Did You Know 4.0
I decided to use the Did You Know 4.0 video by XPLANE as the basis for our discussion. I always gain interesting insights when we have Chatzy discussions. This weekend, before the chat, I prepared questions that I wanted to ask at the start of the discussion and at various points throughout the short (less than five minute) video. The entire class took a full 42 minute period.
Room Etiquette
We did a quick review of room etiquette as we have already used the Chatzy room twice. The short list goes as follows:
1. You must sign on with your first name (last initial is only required if we have two or more matching first names).
2. If you sign in with a different name, you must leave the chat room and re-enter with your proper name.
3. Stay on target in the discussions. Save private jokes and messages for your online chats at home.
4. Do not type repetitive characters. As an aside, I don't know why, but students like to add messages like "aaaaaaaaaaaaaaaaaaaaaaaaaaaaaaaaa". I explained that I paid for the chat room and I'm charged by the character.
5. I enter each question preceded by Q and a number. They respond with Q the same number and their answer so I can easily look at the chat later and know what question was being answered.
Question One
Q1. What do you know about the Google Book Search scanner or Google Books?
A few of the students answered with responses such as it finds books, Google lets you preview pages in books, it's all about books and reading, it makes books more available, and it lets you buy books. There were a number of "I don't know" responses, as well.
At the twenty-two second mark in the video, they talk about how a Google Book Search scanner can digitize 1,000 pages an hour. I couldn't find any video specifically titled as a Google Book Search scanner, but I did find a YouTube video of a Kirtas APT 2400 book scanner digitizing a book which worked for my purposes.
Question Two and Three
Q2. What do you watch more of TV shows or YouTube videos?
Here the room was split between TV and both evenly.
Q3. Has anyone in the room every been Rickrolled? I haven't.
Again, the answers were split in half. I had never really even heard of this until seeing the Did You Know video. The answers to the affirmative were actually pretty funny and ranged from "so much *shutter shutter*" to "every time something is good on YouTube he shows up". We ended up watching the Rick Astley, "Never Gonna Give You Up," video at the end of class.
Question Four
Q4. How many text messages do you think the average American teen sends each month?
Their guesses were in the one to four thousand range with some discussion of whether there was a difference between the amount boys and girls sent. The video claims 2,272 - so they were in the ball park with their guesses.

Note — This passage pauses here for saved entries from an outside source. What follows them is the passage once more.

Simulation summary

TiTc (110) on top of Hf2Ge (211) by r²SCAN+rVV10 => work of separation 4.44 J/m², shortest distance across 2.44 Å, contact potential 0.226 eV
Pm-3m ScRh3(110) on I4/mmm Pt2Si(112) by r²SCAN+rVV10 => work of separation 4.39 J/m², shortest distance across 2.33 Å, contact potential -0.837 eV
Pm-3m AuZn(110) on Cmcm YBO3(100) by r²SCAN+rVV10 (remark: this method failed a lab check: work of separation) => work of separation 1.08 J/m²
F-43m AlSb(110) on R-3m Sr2NBr(10-14) by r²SCAN+rVV10 => work of separation 0.693 J/m², shortest distance across 1.82 Å, interface dipole 1.67 eV
I41/amd Mo2N(001) on P-6m2 ZrTe(10-10) by r²SCAN+rVV10 => work of separation 1.27 J/m², shortest distance across 2.77 Å, contact potential -0.955 eV
a-SiO2 with a RhSb overlayer by r²SCAN with HSE06 band edges (remark: a learned potential made the glass; doubtful) => hole barrier 4.76 eV
monoclinic Ga2O3 (100)/PdSe2 (001) interface by r²SCAN+rVV10 with HSE06 band edges => valence offset (film less substrate) -2.91 eV
Pm-3n Cr3Si(111) on R-3 CaSnO3(0001) by r²SCAN+rVV10 (remark: this method failed a lab check: work of separation) => work of separation 1.57 J/m²
Ta2C (0001) on top of CsICl2 (01-12) by r²SCAN+rVV10 => shortest distance across 2.50 Å, interface dipole -0.198 eV
RbLaO2 (0001) on top of MgBr2 (0001) by r²SCAN+rVV10 => work of separation 0.148 J/m², shortest distance across 3.73 Å, interface dipole -0.369 eV
Fm-3m Ar(100) on Fm-3m LiCl(100) by r²SCAN+rVV10 with HSE06 band edges => valence offset (film less substrate) -3.09 eV, conduction offset (film less substrate) -0.570 eV
Cu (100) on top of HfTe5 (010) by r²SCAN+rVV10 => work of separation 0.918 J/m², shortest distance across 2.42 Å, contact potential 0.122 eV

DFT results

Formula	Symmetry	Functional	Remark	me* [m₀]
orthorhombic Ba4BiAsO8	Cmmm	rev-vdW-DF2	-	0.53
monoclinic Rb2PbCd2S4	C2/m	HISS	doubtful	0.48
trigonal Pb3Ga3Ge2SbO14	P321	SG4	-	0.51
SrCuBiTe3	P21/m	optB88-vdW	-	0.22
monoclinic Ba2CuAuO4	C2/m	DFT-PBEsol	doubtful	1.78
trigonal RbNaTeBr6	P312	DFT (r2SCAN)	-	1.63
tetragonal Li2ZnSiTe4	I-42m	DFT-PBEsol	-	0.23
monoclinic Sb2Te2Se	P21/m	DFT (r2SCAN)	-	0.20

Computed values

Crystal & Symmetry & System & Theory & Remark & Result \\
\hline
columbium & Im-3m & migration of the oxygen interstitial, rate-limiting transition state for 3D diffusion, O adjacent to 4 Nb & r2SCAN & - & vibrational energy ħω of O in the fixed host (lower of two modes across the path) 60 meV; vibrational energy ħω of O in the fixed host (higher of two modes across the path) 60 meV \\
dipalladium silicide & P-62m & O_i, a further low-energy defect structure, 2 Si adjacent to the O atom, which lies 1.75 Å from the closest ideal Si site & r2SCAN & - & vibrational energy ħω of O in the fixed host (lowest of three modes) 21 meV; vibrational energy ħω of O in the fixed host (middle of three modes) 21 meV; vibrational energy ħω of O in the fixed host (highest of three modes) 77 meV \\
titanium monoaluminide & P4/mmm & bound O–vacancy pair, with the vacancy on the Al site,, O coordinated by 1 Al and 4 Ti, one Ti displaced from its lattice site onto the Al sublattice & r2SCAN & run without spin, though r2SCAN would give the crystal moments & vibrational energy ħω of O in the fixed host (lowest of three modes) 44 meV; vibrational energy ħω of O in the fixed host (middle of three modes) 55 meV; vibrational energy ħω of O in the fixed host (highest of three modes) 58 meV \\
titanium disilicide & Fddd & bound O–vacancy pair, with the vacancy on the Si site,, O coordination: 1 Si + 2 Ti & r2SCAN & - & vibrational energy ħω of O in the fixed host (lowest of three modes) 33 meV; vibrational energy ħω of O in the fixed host (middle of three modes) 56 meV; vibrational energy ħω of O in the fixed host (highest of three modes) 70 meV \\
tantalum(IV) carbide & Fm-3m & bound O–vacancy pair, with the vacancy on the Ta site,, O coordinated to 5 Ta, host C in off-lattice positions & r2SCAN & - & vibrational energy ħω of O in the fixed host (lowest of three modes) 38 meV; vibrational energy ħω of O in the fixed host (middle of three modes) 38 meV; vibrational energy ħω of O in the fixed host (highest of three modes) 50 meV \\
titanium monosilicide & Pnma & O_i, most favorable position, O surrounded by 1 Si and 3 Ti atoms & r2SCAN & - & vibrational energy ħω of O in the fixed host (lowest of three modes) 56 meV; vibrational energy ħω of O in the fixed host (middle of three modes) 67 meV; vibrational energy ħω of O in the fixed host (highest of three modes) 69 meV \\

It talks about the fastest text message. It's one thing to read about it, but I found an interesting three-minute YouTube clip of James Trusler trying to break the record on a Guinness World Record show. It was interesting to see him try to type "The razor-toothed piranhas of the genera Serrasalmus and Pygocentrus are the most ferocious freshwater fish in the world. In reality they seldom attack a human." It must be on a commercially available cell phone, completed without the use of predictive texting technology, all punctuation, capitalization, and error-free.
Overall
They felt the text went a little too quickly on the screen. I told them I would bookmark the video on my Schoolnotes page.
Closing the Class
We left the Chatzy room and returned to the chairs in the center of the room. I took them on a brief tour of LIFE Magazine on Google Books. I told them they might find it useful in the remainder of grammar school and into high school as a source document. If they were writing a paper about the death of President John F Kennedy, they could search the LIFE Magazine by decade. Slide down to November of 1963 and bring up the actual magazine. We flipped past old ads and I zoomed in on the article.
We took a quick peek at Alice in Wonderland, pausing to look at some illustrations, and the Harvard College Library book stamp.
It was a very good class. I'm going to repeat it for the other seventh grade and my two eighth grade classes this week.